I should like to congratulate you, Mr. Speaker, on your great discernment—

Not everyone would have discerned a tribute in that cackle from Labour Members.

Will the right hon. Gentleman accept the respectful congratulations of this side of the House on the way in which he believes everything his colleagues tell him, founded or unfounded?

Perhaps I could congratulate the right hon. Gentleman on surviving to fight another day. I selected the criterion for the returning confidence which I thought the right hon. Gentleman would have accepted. There are others, of course. Perhaps I could add a third point to the two I put to my hon. Friend—that is, the money available through Finance for Industry. So there is £1·8 billion made available by the Chancellor, there is the National Enterprise Board legislation before the House and there is a large amount in Finance for Industry. Those are the causes for the returning confidence of industry.

Will my right hon. Friend accept that certain industries, particularly textiles and footwear, are now particularly susceptible to imports? Will he draw to the attention of his right hon. Friends the Secretaries of State for Trade and Industry and the Foreign Secretary the need for an early decision on the imposition of import quotas?

I discussed this with my right hon. Friend after I was last asked about it, I think last week.
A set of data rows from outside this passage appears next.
| Formula | Space group | Method | Remark | Result |
|---|---|---|---|---|
| SnSe (010) (Cmcm)/NaRhO2 (10-14) | - | ML-r²SCAN+rVV10 | this method failed a lab check | W_sep 0.92 J/m2 |
| Al8 Co3 H2 O16 | Cm, no. 8 | ML-r²SCAN+U | - | ΔE_f -2.74 eV atom⁻¹ |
Estimates, from a fitted model

ML-estimated band gap energy [eV]:
La3Nd3N4O15, 3.13
Cr(AgTe)3, 0.43
Ag2Pr8O13, 3.23
NaLa0.95Nd0.05Ge2O6 (No. 26), 4.78
Cd4GeS5.9Te0.1Co0.005, 2.48
KAg1.88Cu0.12PS4, 2.92
NdEuCuO3, 1.80
In0.09Ga0.91CuSe2 (No. 122), 1.60
Cr2As4Pb3O16 (P41212), 2.62
SrB3F11, 11.33
K1.25Bi7.25Pb2.625Ba0.875Se15, 0.52
Ca0.94Ba0.06Bi2Se4, 0.61
BaGeCu2Te4, 0.85
Tb3In0.048Ga1.552Fe0.1S7, 2.02
SmMnInNiO6, 1.49
La3TaO7, 4.29
Ho4GaSbSe9, 1.47
MgAs1.88P0.12, 1.49
Pr2Ta2O7Br2, 3.75
Ag2GeAs2Se6, 1.60
Si0.04Ge0.96, 0.76
Mg0.75Ca0.25Nb2O6, 3.98
SrSe0.92S0.08, 3.77
Nd2S5Ti, 1.22
FeTe0.8Se0.2, 0.52
Sm0.03Y0.97PdBi, 0.08
Na2CdGePbSe5, 1.91
Zn5.82GaSn0.18O8, 3.09
HfP2O7 (hafnium pyrophosphate), 7.00
MnAg2GeSe4, 1.53
MnBiSe3 (P212121), 0.58
Sr0.9Ba0.1FBiS2, 1.07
- ZrIrCuSn (space group F-43m): ML-HSE estimated band gap 0.3 eV
- hexagonal MoS2(0001)/hexagonal MgTe(10-10) interface, fit 3: ML-r2SCAN+rVV10 (remark: this method failed a lab check) interface separation energy 0.2 J/m2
{"compound": "γ-tantalum oxynitride", "system": "Ni_{O}", "method": "ML-DD-RSH-CAM", "remark": "further charges may be stable", "trap level Et − Ev (0/1+) [eV]": 2.90}
{"compound": "non-crystalline SnInGaOx (Sn:In:Ga = 60:29:11)", "method": "ML-r²SCAN+rVV10", "remark": "a learned potential made the glass", "density (d) [g/cc]": 6.57}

Compound & Symmetry & Method & Bulk modulus K [GPa] \\
\hline
monoclinic Hf$_{7}$SiO$_{16}$ & Pc & ML-r2SCAN meta-GGA & 193 \\
C12H13Cl3N4O & P-1 & ML-r²SCAN+rVV10 & 13.8 \\
TlCrZrS4 & Cm & ML-r2SCAN meta-GGA & 36.9 \\
monoclinic Mo$_{3}$Te$_{5}$ & Cm & ML-r²SCAN+rVV10 & 39.0 \\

Certainly this matter is concerning the Government a great deal at present.

Quite apart from the overwhelming confidence in the Government's industrial policies so well displayed in the investment figures just published, will the right hon. Gentleman seriously consider the question of industrial development certificates, which undoubtedly is holding up a great deal of investment? Whatever the Government may say, whether it be this or another Government, the fact is that industry will move only where it wants to move. Can the right hon. Gentleman look seriously at the whole question of industrial development certificates, which is holding up, especially in the West Midlands, desirable industrial development?
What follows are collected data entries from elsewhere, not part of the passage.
Learned estimates of DFT results for possibly hypothetical materials.

Crystal  Space group  Case  Method  Remark  Result
Fm-3m Pt(111) on Fm-3m Li2S(111)  -  -  ML-r2SCAN+rVV10  this method failed a lab check  W_sep 1.01 J/m^2
Y4ZnFe2IrPd  Fdd2  (210) surface  ML-DFT-r2SCAN  -  work function φ 3.32 eV
tetragonal LuBa₂Si₂O₂S₄F₃  P4/mmm  -  ML-DFT-HSE06  -  estimated E_g 3.93 eV
La4Au2O  P21/m  -  ML-DFT-r2SCAN  -  plasma frequency 1.97 eV
palladium (111)/tetragonal zirconia-structured hafnium oxide (101) interface  -  -  ML-r2SCAN+rVV10  this method failed a lab check  W_sep 1.30 J/m^2
trigonal SnSiSe₃  P-31m  -  ML-DFT-HSE06  -  estimated E_g 0.00 eV
Sr3Ge2O7  Ccce  -  ML-DFT-HSE06  -  ε_inf 3.66
tetragonal cobalt chromite  I4₁/amd  -  ML-DFT-HSE06  -  static k value 10.0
trigonal Pa$_{2}$Al$_{5}$Zn$_{3}$Au(11$\bar{2}$0) surface (P3m1); ML-RPBE; RPBE adsorption energy of H: -0.3 eV
tetragonal V$_{5}$FeSbPtSe$_{7}$(1 1 2) surface (P$\bar{4}$m2); ML-RPBE; RPBE adsorption energy of H: -0.2 eV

Approximate values from a learned model for materials that may not exist

When a (10-11) slab of hexagonal ThMg3 (P6_3/mmc) is calculated with ML-DFT-PBEsol, the E_vac − E_F is 3.58 eV.
We ran ML-r2SCAN+rVV10 on ZnN2F3 (C2/m) and found that its rigidity modulus is 10.1 GPa.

# Surrogate-model predictions for possibly hypothetical materials

## cubic Cr(110)/monoclinic AlGa3N4(010) [wurtzite (11-20)] interface
ML-r²SCAN+rVV10 with HSE06 band edges results
remark: this method failed a lab check
n-SBH: 1.10 eV

## cubic Ta(110)/tetragonal CuInS2(110) interface
ML-r²SCAN+rVV10 with HSE06 band edges results
remark: this method failed a lab check
n-SBH: -0.06 eV

## P63/mmc Ti(0001) on Cmcm Sr3Sn2O7(100)
ML-r²SCAN+rVV10 with HSE06 band edges results
remark: this method failed a lab check
n-SBH: -0.25 eV

## Pmmn Cu3Al(001) on I4/mmm SnF4(001)
ML-r²SCAN+rVV10 with HSE06 band edges results
remark: this method failed a lab check
n-SBH: 0.01 eV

Properties predicted by machine learning for materials that may not exist:

Compound & Space group & System & Functional & Migration energy barrier [eV] \\
\hline
CaSrTi2O6 & I4mm & O migration by the vacancy mechanism, charge: -2, path: the easiest & ML-r²SCAN on a learned potential's paths & 0.48 \\
ZrSi & Pnma & silicon vacancy hopping, path: the easiest & ML-r²SCAN on a learned potential's paths & 0.93 \\
Y$_3$HfSb$_5$ & P6$_3$/mcm & hafnium diffusing interstitially, path: the easiest & ML-r²SCAN+rVV10 on a learned potential's paths & 0.97 \\
CaCo & P-6m2 & Co migration by the vacancy mechanism, path: the easiest & ML-r²SCAN on a learned potential's paths & 1.06 \\
InAl$_{31}$N$_{32}$ & P$\bar{4}$3m & nitrogen vacancy hopping, ion charge: -3, path: the easiest & ML-HSE06 on a learned potential's paths & 3.17 \\
Ca3SnO & Pm-3m & O migration by the interstitial mechanism, charge: -2, path: the easiest & ML-r²SCAN on a learned potential's paths & 0.59 \\
Mn5Cu6 & C2/m & Cu migration by the vacancy mechanism, path: the easiest & ML-r²SCAN+rVV10 on a learned potential's paths & 0.84 \\
GdBaS3 & Pnma & S migration by the vacancy mechanism, path: the easiest & ML-r²SCAN+U on a learned potential's paths & 0.66 \\
FrThSe$_2$F & P2$_1$/m & fluorine diffusing interstitially, ion charge: -1, path: the easiest & ML-r²SCAN+rVV10 on a learned potential's paths & 0.52 \\
AgC$_4$O$_2$Br$_2$ & P2$_1$/c & oxygen vacancy hopping, ion charge: -2, path: the easiest & ML-r²SCAN on a learned potential's paths & 0.79 \\
Mo$_3$B$_4$ & Immm & boron vacancy hopping, path: the easiest & ML-r²SCAN on a learned potential's paths & 1.21 \\
Cu$_2$CoSnS$_4$ & I$\bar{4}$2m & copper diffusing interstitially, ion charge: 1, path: the easiest & ML-HSE06 on a learned potential's paths & 0.20 \\
SiC & F-43m & C migration by the interstitial mechanism, path: the easiest & ML-r²SCAN on a learned potential's paths & 1.37 \\
Al$_3$RhS$_6$ & R3 & sulfur vacancy hopping, ion charge: -2, path: the easiest & ML-HSE06 on a learned potential's paths & 1.56 \\
BiSbO2S & P-1 & Sb migration by the vacancy mechanism, charge: 2, path: the easiest & ML-HSE06 on a learned potential's paths & 1.38 \\
Ac$_2$S$_3$ & R$\bar{3}$m & sulfur vacancy hopping, ion charge: -2, path: the easiest & ML-r²SCAN+rVV10 on a learned potential's paths & 0.89 \\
ML-r2SCAN predicts that Th(AsO4)I (C2/m) (at 300 K) has a κ_lat without phonon-isotope scattering of 1.93 W/m-K.

ML-r2SCAN gives monoclinic AsGeLa4S2 (P2/m, No. 10) a ΔHf of -1.96 eV atom⁻¹.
A fitted model's guesses for materials that may not exist (not calculations)

Calculations on a (001) slab of LiTl3Cd3BPO9 (space group P-1) with ML-r2SCAN yield a γ_surf of 0.22 J/m^2.
Calculations on a (201) slab of BaSm4Pt4 (space group C2/m) with ML-r2SCAN yield a γ_surf of 0.77 J/m^2.
Calculations on the (110) surface of Rh7Pt5 (space group C2/m) with ML-r2SCAN yield a γ_surf of 2.36 J/m^2.
Calculations on the (11-22) surface of Na3P (space group P63/mmc) with ML-r2SCAN yield a γ_surf of 0.45 J/m^2.
With ML-r2SCAN+rVV10, we obtain for the (111) surface of YRu3O (space group Pm-3m) a γ_surf of 2.08 J/m^2.
Calculations on a (101) slab of LiGa2SbTe2 (space group I-4m2) with ML-r2SCAN+rVV10 yield a γ_surf of 0.55 J/m^2.
With ML-r2SCAN, we obtain for a (110) slab of IrPt2Cu (space group I4/mmm) a γ_surf of 2.20 J/m^2.
Calculations on the (100) surface of Ag3IrTe4 (space group P-43m) with ML-r2SCAN+rVV10 yield a γ_surf of 0.39 J/m^2.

Estimates, from a fitted model

Likewise, the Ga-Co-Cu compound GaCo3Cu2 [P63/mmc] possesses an ML-estimated elastic constant c11 of 200 GPa.

At 300 K, Ir2HoB2C (I4/mmm) has an ML-estimated C11 of 314 GPa.

Quick answer: the Co-Cu compound Co3Cu has a room-temperature ML-estimated elastic constant C11 of 260 GPa.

amorphous Zn0.63Si0.37O1.37; ML-DFT-r2SCAN (remark: a learned potential made the glass); static k value: 8.7
amorphous B0.52Si0.3Zr0.13La0.05O1.72; ML-DFT-r2SCAN (remark: a learned potential made the glass); static k value: 6.01
amorphous Zn0.51In0.38Sn0.11Ox; ML-DFT-r2SCAN (remark: a learned potential made the glass); static k value: 14.8
amorphous Ga0.48Hf0.32Nb0.1Sn0.1O1.81; ML-DFT-r2SCAN (remark: a learned potential made the glass); static k value: 15.1
amorphous Ta0.44P0.22Al0.2La0.14O2.16; ML-DFT-r2SCAN (remark: a learned potential made the glass); static k value: 12.2
amorphous Si0.59Ta0.41O2.21; ML-DFT-r2SCAN (remark: a learned potential made the glass); static k value: 7.7
amorphous Te63Ti37 oxide; ML-DFT-r2SCAN (remark: a learned potential made the glass); static k value: 24.2
amorphous Al0.48Ga0.38Ti0.14O1.57; ML-DFT-r2SCAN (remark: a learned potential made the glass); static k value: 11.4
amorphous Sn74Si13Zn9Sb4 oxide; ML-DFT-r2SCAN (remark: a learned potential made the glass); static k value: 13.3
amorphous Te0.64W0.36O2.36; ML-DFT-r2SCAN (remark: a learned potential made the glass); static k value: 23.2
amorphous Al71Si19Au10 oxide; ML-DFT-r2SCAN (remark: a learned potential made the glass); static k value: 8.0
amorphous Ta45Ge35Nb20 oxide; ML-DFT-r2SCAN (remark: a learned potential made the glass); static k value: 13.5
Estimates, from a fitted model

For each compound: ML-estimated atomic volume [Å^3]; ML-estimated bulk modulus [GPa]; ML-estimated shear modulus [GPa]; ML-estimated thermal conductivity [W/(cm K)]; ML-estimated Debye temperature [K]
CrH4C3O5: 10.71 19.1 13 0.0252 359
CuYbP2 (P4/nmm): 16.40 104 47 0.123 295
TlLiY: 23.4 52 28 0.149 230
Sr3P6H20C6O22: 10.49 30.0 15 0.0160 358
Hg12Nb3Ce: 21.1 82 31 0.125 156
In2Ni3Pt: 14.58 154 53 0.218 278
Y3Cd5: 24.6 63 32 0.214 243
W7Li2O22: 12.70 84 48 0.0300 353
FeRbP3BO11: 12.87 59 39 0.0354 475
CuH6IS3O3: 14.28 16.2 9 0.0117 226
Ba5.92Ca0.08H4Pt2NF: 23.5 36.9 18 0.0078 189
PrCu2PO6: 11.97 91 44 0.0238 400
TbSe3Bi: 26.8 48.9 23 0.0072 193
ReH5P5ClNGa4: 15.97 42.3 23 0.0248 296
InSe4Ta: 24.7 36.9 19 0.0147 179
Mo7Zr: 16.19 230 100 0.75 406
InTaGd2O7: 13.12 167 80 0.0135 426
Ta5Se2: 18.55 89 50 0.082 249
RbAs3H2O9: 13.01 39.9 26 0.0220 348
Na3CrC6S6: 19.92 19.2 10 0.0184 246
silver phosphide: 17.45 81 25 0.263 203
PrW1.9Cr0.1O9: 15.06 69 32 0.0188 293
Na0.1K0.9P4N7: 11.87 111 73 0.092 666
NdOs2 (Fd-3m): 18.64 184 51 0.098 200
Eu2RuMgO6: 11.77 163 70 0.0413 430
MgGe4H5N3O6: 11.50 53 29 0.0389 437
NbH7WC3S2Cl6: 16.78 11.9 7.3 0.0165 191
V2NbKO8: 15.33 38.9 25 0.0229 345
Rb3TbV2O8: 17.64 47.5 24 0.0179 296
TaH9C7ClO: 11.19 10.8 6.3 0.0222 239
Sn2Cu4Ca3N6: 13.88 102 54 0.0434 381
Tm2As7Ru12: 15.14 199 80 0.089 344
# A fitted model's guesses for possibly hypothetical materials (not first-principles results)

When Bi2MnTlO6 (P1) is calculated with ML-r2SCAN+U and HSE06, the largest shear thickness coupling k2 is 27.6 %.

When AgBeGaSe3 (Cm) is calculated with ML-r2SCAN+rVV10 and r2SCAN, the largest shear thickness coupling k2 is 0.8 %.

We ran ML-r2SCAN and HSE06 on Tb3TcO7 (R3) and found that its largest shear thickness coupling k2 is 3.1 %.

We ran ML-r2SCAN+U and HSE06 on TiAs2P14W7O56 (Fdd2) and found that its largest shear thickness coupling k2 is 1.1 %.

We ran ML-r2SCAN+rVV10 and r2SCAN on ordered Mg0.5Zn0.5Se (Cm) and found that its largest shear thickness coupling k2 is 1.4 %.

We ran ML-r2SCAN+rVV10 and r2SCAN on MgCdSe2 (Cm) and found that its largest shear thickness coupling k2 is 3.4 %.

When MnFe2Co3Bi6O18 (P-4) is calculated with ML-r2SCAN+U and HSE06, the largest shear thickness coupling k2 is 9.2 %.

We ran ML-r2SCAN+rVV10 and r2SCAN on YAgSe2 (Pmn2_1) and found that its largest shear thickness coupling k2 is 2.0 %.

We ran ML-r2SCAN on NaY3SiS7 (P63) and found that its largest shear thickness coupling k2 is 24.9 %.

We ran ML-r2SCAN on K4CdV5O15Cl (P4) and found that its largest shear thickness coupling k2 is 10.1 %.

We ran ML-r2SCAN on Tl3GaAl2Se6 (C2) and found that its largest shear thickness coupling k2 is 8.1 %.

When Ca8MgNi8F34 (Cmc21) is calculated with ML-r2SCAN+U and HSE06, the largest shear thickness coupling k2 is 0.2 %.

This is certainly an important point, but the right hon. Gentleman will remember that we adjusted the criterion for the grant of industrial development certificates on 1st September last year. This has helped a great deal. In this matter we have to hold a balance between the desire of industry to move where it wishes and the important aspect of regional policy to correct the imbalances in our economy.
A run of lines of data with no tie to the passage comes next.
Approximate values from a learned model (not calculations).

When LiInS2 in R-3m is calculated with ML-DFT-r2SCAN (remark: without LO-TO splitting), the top zone-centre optical mode is 323 cm-1. We ran ML-r2SCAN with HSE06's shift on amorphous Zr17Se83 (remark: a learned potential made the glass; this method failed a lab check) and found that its estimated Tauc bandgap Eg is 1.46 eV. We ran ML-r2SCAN with HSE06 band edges on ZnS (110) covered by LaTe (remark: this method failed a lab check) and found that its Ec − EF at the interface is 0.93 eV. When the zinc beryllium oxide Zn2BeO3 in Cmc2_1 is calculated with ML-DFT-r2SCAN, the electron band mass is 0.34 m_e. When Fm-3m HfN(100) on Immm RbO(011) is calculated with ML-r2SCAN+rVV10 with HSE06 band edges (remark: this method failed a lab check), the Ec − EF at the interface is 2.39 eV. When the (100) face of YRuGa4 intermetallic in Pmma is calculated with ML-DFT-r2SCAN, the specific surface energy is 1.38 J m-2. We ran ML-r2SCAN+rVV10 on the zinc indium aluminum telluride Zn2InAl3Te8 in P1 and found that its rigidity modulus is 20.4 GPa. When the cesium fluoride CsF2 in I4/mmm is calculated with ML-DFT-r2SCAN, the electron band mass is 11.4 m_e.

compound, space group, case, method, remark, result
Fm-3m MgO(100) on R-3m Al4C3(0001), -, -, ML-r2SCAN+rVV10, this method failed a lab check, ideal work of separation 1.03 J/m2
amorphous (Ga2O3)0.354(ZnO)0.425(In2O3)0.22, -, -, ML-r2SCAN, a learned potential made the glass, static dielectric constant 13.3
NaTaO3 (001) with a Pd (111) overlayer, -, -, ML-r2SCAN+rVV10, this method failed a lab check, ideal work of separation 0.98 J/m2
La2S2Se, P-3m1, "neutral S vacancy, S-rich", ML-r2SCAN, -, formation energy 4.62 eV
C4H12AgNS5, Cc, -, ML-r2SCAN+rVV10, -, estimated band-gap energy 1.95 eV
C30H20Cd3N14S12, P-1, -, ML-r2SCAN+rVV10, -, effective mass of holes 11.7 m₀
Sn3IrLa, "I4mm, #107", -, ML-r2SCAN, -, estimated band-gap energy 0.00 eV
Ag2TcGa12Y9, "I4/mmm, #139", -, ML-r2SCAN, -, estimated band-gap energy 0.00 eV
Estimates, from a fitted model

Columns: ML-estimated enthalpy of formation [eV/atom]; ML-estimated atomic volume Ω [Å³/atom]; ML-estimated melting temperature [K]; ML-estimated bulk modulus B [GPa]; ML-estimated Debye temperature [K]
vanadium ruthenium sulfide (V2.06Ru0.15S2.85) = -1.1 15.99 1566 91 405
silver iodide (AgI2) = -0.21 34.2 597 17.3 111
barium molybdenum oxide (Ba3Mo2O9) = -2.8 15.16 1520 66 276
HfI5 = -0.9 41.2 750 10.3 102
rubidium gallium iodide (Rb3GaI6) = -1.3 44.8 665 10.7 103
Na6Si2Se3O13 = -2.0 13.06 1018 48.2 415
gallium copper oxide (Ga2CuO4) = -1.9 10.30 1599 181 517
potassium zirconium aluminum fluoride (K8ZrAl2F18) = -3.5 16.12 1078 33.9 345
terbium selenide (Tb2Se3) (Pnma, orthorhombic) = -2.1 24.5 1943 75 242
Cs2NaScBr6 = -2.1 34.3 985 17.3 158
K2Sb = -0.54 39.4 973 15.8 174
sodium hafnium oxide (Na4HfO4) = -2.4 14.61 1419 62 396
Sm2Sn2PdN2O13 = -1.7 13.48 1260 80 328
Ge2PSe2F3 = -1.3 22.1 551 13.3 175
iron silicide (FeSi4) = -0.20 13.75 1333 144 674
SiAu3 = -0.03 16.42 946 135 160
intermetallic V2Cd = 0.08 15.78 1516 131 354
intermetallic RhCo3 = -0.02 11.92 1661 199 426
intermetallic NdBe = -0.06 21.5 1295 52 278
LiReS4 = -0.63 20.3 926 26.6 228
LuTe5 (F-43m) = -0.59 32.9 976 28.6 137
potassium zinc molybdenum oxide (K2ZnMo3O11) = -2.1 16.33 986 30.4 274
copper potassium selenide (Cu3KSe2) = -0.54 20.1 1099 39.9 208
MgH2Br2O = -1.5 17.50 599 20.9 241
AlReSi = -0.49 13.45 2223 209 550
Na3MoN3 = -0.47 15.25 1033 49.5 389
CuO4Se (Cmcm) = -0.8 12.21 886 55 347
BaB2 (P6/mmm) = -0.17 18.12 1876 70 385
intermetallic TiV2 = -0.04 15.28 1729 138 293
Ta4Sn = -0.11 18.36 2332 191 228
Sn4Sb2Te7 = -0.26 31.9 829 33.2 168
lead magnesium oxide (Pb0.96Mg0.04O1.968) (P42/mnm, tetragonal) = -1.0 13.79 1390 150 314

Q: What does ML-r2SCAN give for Lu6Be10Te4N4O9 (space group P-1)?
A: The hole effective mass along [001] is 3.5 mₑ.

Task: estimate the ML-r2SCAN+U result for CoSF (space group P41212).
Answer: hole effective mass along [001] 3.7 mₑ

Q: What does ML-r2SCAN give for CaGe(CO3)2 (space group R-3, No. 148)?
A: The hole effective mass along [001] is 6.4 mₑ.

Q: What does ML-r2SCAN give for HgSiS3 (space group Pnma, No. 62)?
A: The hole effective mass along [001] is 2.63 mₑ.

Task: estimate the ML-r2SCAN result for KPbAs3S6 (space group Fdd2).
Answer: hole effective mass along [001] 2.51 mₑ

Task: estimate the ML-r2SCAN result for K7La7Mn3Ge2O31 (space group Pbcm).
Answer: hole effective mass along [001] 6.5 mₑ

Q: What does ML-r2SCAN give for Pb2TiO4 (space group P4_2/mbc, No. 135)?
A: The hole effective mass along [001] is 1.03 mₑ.

Task: estimate the ML-r2SCAN+rVV10 result for Y7BiP8O32 (space group Ibca, No. 73).
Answer: hole effective mass along [001] 9.8 mₑ

Q: What does ML-r2SCAN+U give for Ra2LaMoO6 (space group Immm, No. 71)?
A: The hole effective mass along [001] is 5.1 mₑ.

Task: estimate the ML-r2SCAN+rVV10 result for K3AgTe2 (space group P2/c).
Answer: hole effective mass along [001] 2.65 mₑ

Q: What does ML-r2SCAN give for CsGaW2O8 (space group P-3m1)?
A: The hole effective mass along [001] is 6.0 mₑ.

Q: What does ML-r2SCAN give for LiLaGaNbN4 (space group Pna2_1, No. 33)?
A: The hole effective mass along [001] is 2.50 mₑ.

Will my right hon. Friend accept from me the assurance that he has more than 11 supporters on the Government side of the House? At the same time, will he reassure those of us who represent constituencies in the Northern Region, where unemployment is consistently far higher than it is in any other part of Great Britain, apart from Northern Ireland, that he will not relax or see his right hon. Friends relax such things as industrial development certificates or suppress his efforts to promote the National Enterprise Board and other aspects of Government policy which will help to develop industry in the region which we represent?

I quite agree with my hon. Friend. Being the Member for a constituency adjacent to his, I am not likely to forget the matters he raises. But certainly the fight against unemployment is our major preoccupation in 1975, together with controlling inflation.